Eletrochemistry Maximizing Hydrogen Peroxide Formation during Water Electrolysis
When water is split electrolytically, the result is typically hydrogen – and useless oxygen. Instead of oxygen, you can also produce a useful product. If you know how.
Due to its high availability, water is considered the most useful starting material for hydrogen production. Ideally, the conversion of water into hydrogen produces a second useful substance: hydrogen peroxide, which is required for many branches of industry, for example for the production of disinfectants. Special reaction conditions are required to obtain hydrogen peroxide from the splitting of water. It was known that the presence of carbonate is useful. But why this is the case was unclear. A team from Ruhr University Bochum, Germany, has now elucidated the mechanism behind this.
The group led by Dr. Lejing Li, Dr. Carla Santana Santos and Professor Wolfgang Schuhmann from the Center for Electrochemistry at Ruhr University Bochum describes the results in the journal “Angewandte Chemie International Edition” from 24 June 2024.
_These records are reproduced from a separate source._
Relaxed structures: Ba2InO3F

Biaxial strain was applied to Ba2InO3F in the (001) plane. Positive strain is tensile. The atoms and the rest of the lattice relaxed, so that the only stress is the imposed one.

Ba2InO3F (P4/nmm), relaxed in WC (SIESTA):
{"group": "P4/nmm", "origin": 2, "cell": {"a": 4.182, "c": 13.753}, "sites": [["Ba", "2c", 0.25, 0.25, 0.6184], ["Ba", "2c", 0.25, 0.25, 0.8962], ["F", "2c", 0.25, 0.25, 0.4251], ["In", "2c", 0.25, 0.25, 0.2347], ["O", "2c", 0.25, 0.25, 0.0805], ["O", "4f", 0.25, 0.75, 0.2615]]}

Ba2InO3F (P4/nmm), -2% biaxial strain in the (001) plane, relaxed in r2SCAN (our DFT code):
{"group": "P4/nmm", "origin": 2, "cell": {"a": 4.094, "c": 14.199}, "sites": [["Ba", "2c", 0.25, 0.25, 0.6192], ["Ba", "2c", 0.25, 0.25, 0.8987], ["F", "2c", 0.25, 0.25, 0.4276], ["In", "2c", 0.25, 0.25, 0.2309], ["O", "2c", 0.25, 0.25, 0.0814], ["O", "4f", 0.25, 0.75, 0.2588]]}

Ba2InO3F (P4/nmm), -2% biaxial strain in the (001) plane, relaxed in PBEsol (our DFT code):
{"group": "P4/nmm", "origin": 2, "cell": {"a": 4.078, "c": 14.056}, "sites": [["Ba", "2c", 0.25, 0.25, 0.619], ["Ba", "2c", 0.25, 0.25, 0.8984], ["F", "2c", 0.25, 0.25, 0.4283], ["In", "2c", 0.25, 0.25, 0.2304], ["O", "2c", 0.25, 0.25, 0.0796], ["O", "4f", 0.25, 0.75, 0.2596]]}

Ba2InO3F (P4/nmm), -2% biaxial strain in the (001) plane, relaxed in WC (SIESTA):
{"group": "P4/nmm", "origin": 2, "cell": {"a": 4.099, "c": 14.016}, "sites": [["Ba", "2c", 0.25, 0.25, 0.6175], ["Ba", "2c", 0.25, 0.25, 0.8971], ["F", "2c", 0.25, 0.25, 0.4264], ["In", "2c", 0.25, 0.25, 0.2318], ["O", "2c", 0.25, 0.25, 0.0798], ["O", "4f", 0.25, 0.75, 0.2615]]}

Ba2InO3F (P4/nmm), -1% biaxial strain in the (001) plane, relaxed in r2SCAN (our DFT code):
{"group": "P4/nmm", "origin": 2, "cell": {"a": 4.136, "c": 14.061}, "sites": [["Ba", "2c", 0.25, 0.25, 0.6195], ["Ba", "2c", 0.25, 0.25, 0.8983], ["F", "2c", 0.25, 0.25, 0.4267], ["In", "2c", 0.25, 0.25, 0.2323], ["O", "2c", 0.25, 0.25, 0.0818], ["O", "4f", 0.25, 0.75, 0.2589]]}

Ba2InO3F (P4/nmm), -1% biaxial strain in the (001) plane, relaxed in PBEsol (our DFT code):
{"group": "P4/nmm", "origin": 2, "cell": {"a": 4.119, "c": 13.917}, "sites": [["Ba", "2c", 0.25, 0.25, 0.6194], ["Ba", "2c", 0.25, 0.25, 0.898], ["F", "2c", 0.25, 0.25, 0.4275], ["In", "2c", 0.25, 0.25, 0.2318], ["O", "2c", 0.25, 0.25, 0.08], ["O", "4f", 0.25, 0.75, 0.2595]]}

Ba2InO3F (P4/nmm), -1% biaxial strain in the (001) plane, relaxed in WC (SIESTA):
{"group": "P4/nmm", "origin": 2, "cell": {"a": 4.141, "c": 13.874}, "sites": [["Ba", "2c", 0.25, 0.25, 0.6179], ["Ba", "2c", 0.25, 0.25, 0.8966], ["F", "2c", 0.25, 0.25, 0.4256], ["In", "2c", 0.25, 0.25, 0.2334], ["O", "2c", 0.25, 0.25, 0.0802], ["O", "4f", 0.25, 0.75, 0.2615]]}

Ba2InO3F (P4/nmm), +1% biaxial strain in the (001) plane, relaxed in r2SCAN (our DFT code):
{"group": "P4/nmm", "origin": 2, "cell": {"a": 4.22, "c": 13.793}, "sites": [["Ba", "2c", 0.25, 0.25, 0.6202], ["Ba", "2c", 0.25, 0.25, 0.8975], ["F", "2c", 0.25, 0.25, 0.4248], ["In", "2c", 0.25, 0.25, 0.235], ["O", "2c", 0.25, 0.25, 0.0823], ["O", "4f", 0.25, 0.75, 0.2592]]}

Ba2InO3F (P4/nmm), +1% biaxial strain in the (001) plane, relaxed in PBEsol (our DFT code):
{"group": "P4/nmm", "origin": 2, "cell": {"a": 4.202, "c": 13.65}, "sites": [["Ba", "2c", 0.25, 0.25, 0.6203], ["Ba", "2c", 0.25, 0.25, 0.8971], ["F", "2c", 0.25, 0.25, 0.4259], ["In", "2c", 0.25, 0.25, 0.2347], ["O", "2c", 0.25, 0.25, 0.0807], ["O", "4f", 0.25, 0.75, 0.2598]]}

Ba2InO3F (P4/nmm), +1% biaxial strain in the (001) plane, relaxed in WC (SIESTA):
{"group": "P4/nmm", "origin": 2, "cell": {"a": 4.224, "c": 13.625}, "sites": [["Ba", "2c", 0.25, 0.25, 0.6189], ["Ba", "2c", 0.25, 0.25, 0.8957], ["F", "2c", 0.25, 0.25, 0.4244], ["In", "2c", 0.25, 0.25, 0.236], ["O", "2c", 0.25, 0.25, 0.0809], ["O", "4f", 0.25, 0.75, 0.2616]]}

Ba2InO3F (P4/nmm), +2% biaxial strain in the (001) plane, relaxed in r2SCAN (our DFT code):
{"group": "P4/nmm", "origin": 2, "cell": {"a": 4.261, "c": 13.666}, "sites": [["Ba", "2c", 0.25, 0.25, 0.6207], ["Ba", "2c", 0.25, 0.25, 0.8971], ["F", "2c", 0.25, 0.25, 0.424], ["In", "2c", 0.25, 0.25, 0.2363], ["O", "2c", 0.25, 0.25, 0.0826], ["O", "4f", 0.25, 0.75, 0.2595]]}

Ba2InO3F (P4/nmm), +2% biaxial strain in the (001) plane, relaxed in PBEsol (our DFT code):
{"group": "P4/nmm", "origin": 2, "cell": {"a": 4.244, "c": 13.524}, "sites": [["Ba", "2c", 0.25, 0.25, 0.6208], ["Ba", "2c", 0.25, 0.25, 0.8967], ["F", "2c", 0.25, 0.25, 0.4251], ["In", "2c", 0.25, 0.25, 0.2361], ["O", "2c", 0.25, 0.25, 0.081], ["O", "4f", 0.25, 0.75, 0.26]]}

Ba2InO3F (P4/nmm), +2% biaxial strain in the (001) plane, relaxed in WC (SIESTA):
{"group": "P4/nmm", "origin": 2, "cell": {"a": 4.266, "c": 13.508}, "sites": [["Ba", "2c", 0.25, 0.25, 0.6195], ["Ba", "2c", 0.25, 0.25, 0.8952], ["F", "2c", 0.25, 0.25, 0.4239], ["In", "2c", 0.25, 0.25, 0.2373], ["O", "2c", 0.25, 0.25, 0.0811], ["O", "4f", 0.25, 0.75, 0.2617]]}

Ba2InO3F (P4/nmm), +2% biaxial strain in the (001) plane, other dimensions held, relaxed in r2SCAN (our DFT code):
{"group": "P4/nmm", "origin": 2, "cell": {"a": 4.261, "c": 13.927}, "sites": [["Ba", "2c", 0.25, 0.25, 0.6218], ["Ba", "2c", 0.25, 0.25, 0.8978], ["F", "2c", 0.25, 0.25, 0.4252], ["In", "2c", 0.25, 0.25, 0.2342], ["O", "2c", 0.25, 0.25, 0.0826], ["O", "4f", 0.25, 0.75, 0.2581]]}

Ba2InO3F (P4/nmm), +2% biaxial strain in the (001) plane, other dimensions held, relaxed in PBEsol (our DFT code):
{"group": "P4/nmm", "origin": 2, "cell": {"a": 4.244, "c": 13.782}, "sites": [["Ba", "2c", 0.25, 0.25, 0.6217], ["Ba", "2c", 0.25, 0.25, 0.8975], ["F", "2c", 0.25, 0.25, 0.4265], ["In", "2c", 0.25, 0.25, 0.234], ["O", "2c", 0.25, 0.25, 0.0809], ["O", "4f", 0.25, 0.75, 0.2587]]}

Ba2InO3F (P4/nmm), +2% biaxial strain in the (001) plane, other dimensions held, relaxed in WC (SIESTA):
{"group": "P4/nmm", "origin": 2, "cell": {"a": 4.266, "c": 13.752}, "sites": [["Ba", "2c", 0.25, 0.25, 0.6203], ["Ba", "2c", 0.25, 0.25, 0.8961], ["F", "2c", 0.25, 0.25, 0.4249], ["In", "2c", 0.25, 0.25, 0.2357], ["O", "2c", 0.25, 0.25, 0.0812], ["O", "4f", 0.25, 0.75, 0.2607]]}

Killing two birds with one stone
“Hydrogen peroxide is a valuable chemical that has to be produced using complex processes that are not always harmless to the environment, says Wolfgang Schuhmann. It would be useful if the substance could be obtained in large quantities from the electrolytic splitting of water, which also produces the energy carrier hydrogen. “However, this is thermodynamically complicated," explains Lejing Li. This is because the production of oxygen is, so to speak, energetically simpler.
However, if a carbonate buffer is added to the solution, the situation changes. This is carbonic acid (H2CO3), which can release a proton (H+), resulting in hydrogen carbonate (HCO3-), which can react further to form carbon dioxide (CO2). Such buffers help to keep the pH value of solutions stable. However, the conditions in the reaction solution are not identical everywhere.
The conversion of water to hydrogen and oxygen takes place at the surfaces of two electrodes, between which a voltage is applied. When negatively charged electrons are transferred, positively charged protons are released at the same time. The protons change the pH value in the immediate vicinity of the electrode, while the pH value remains stable further away in the solution.
Local pH value measurements
Using a method they developed themselves, the Bochum team determined the pH value in the immediate vicinity of the electrode under different reaction conditions and showed that hydrogen peroxide is preferentially produced when there is a lot of hydrogen carbonate in the vicinity of the electrode. Under these conditions, an intermediate reaction product is formed that prevents the formation of unwanted oxygen.
“These results initially sound like abstract basic research,” admits Lejing Li. “But the production of hydrogen and hydrogen peroxide is extremely important. Only if we understand the processes precisely we can make them better.”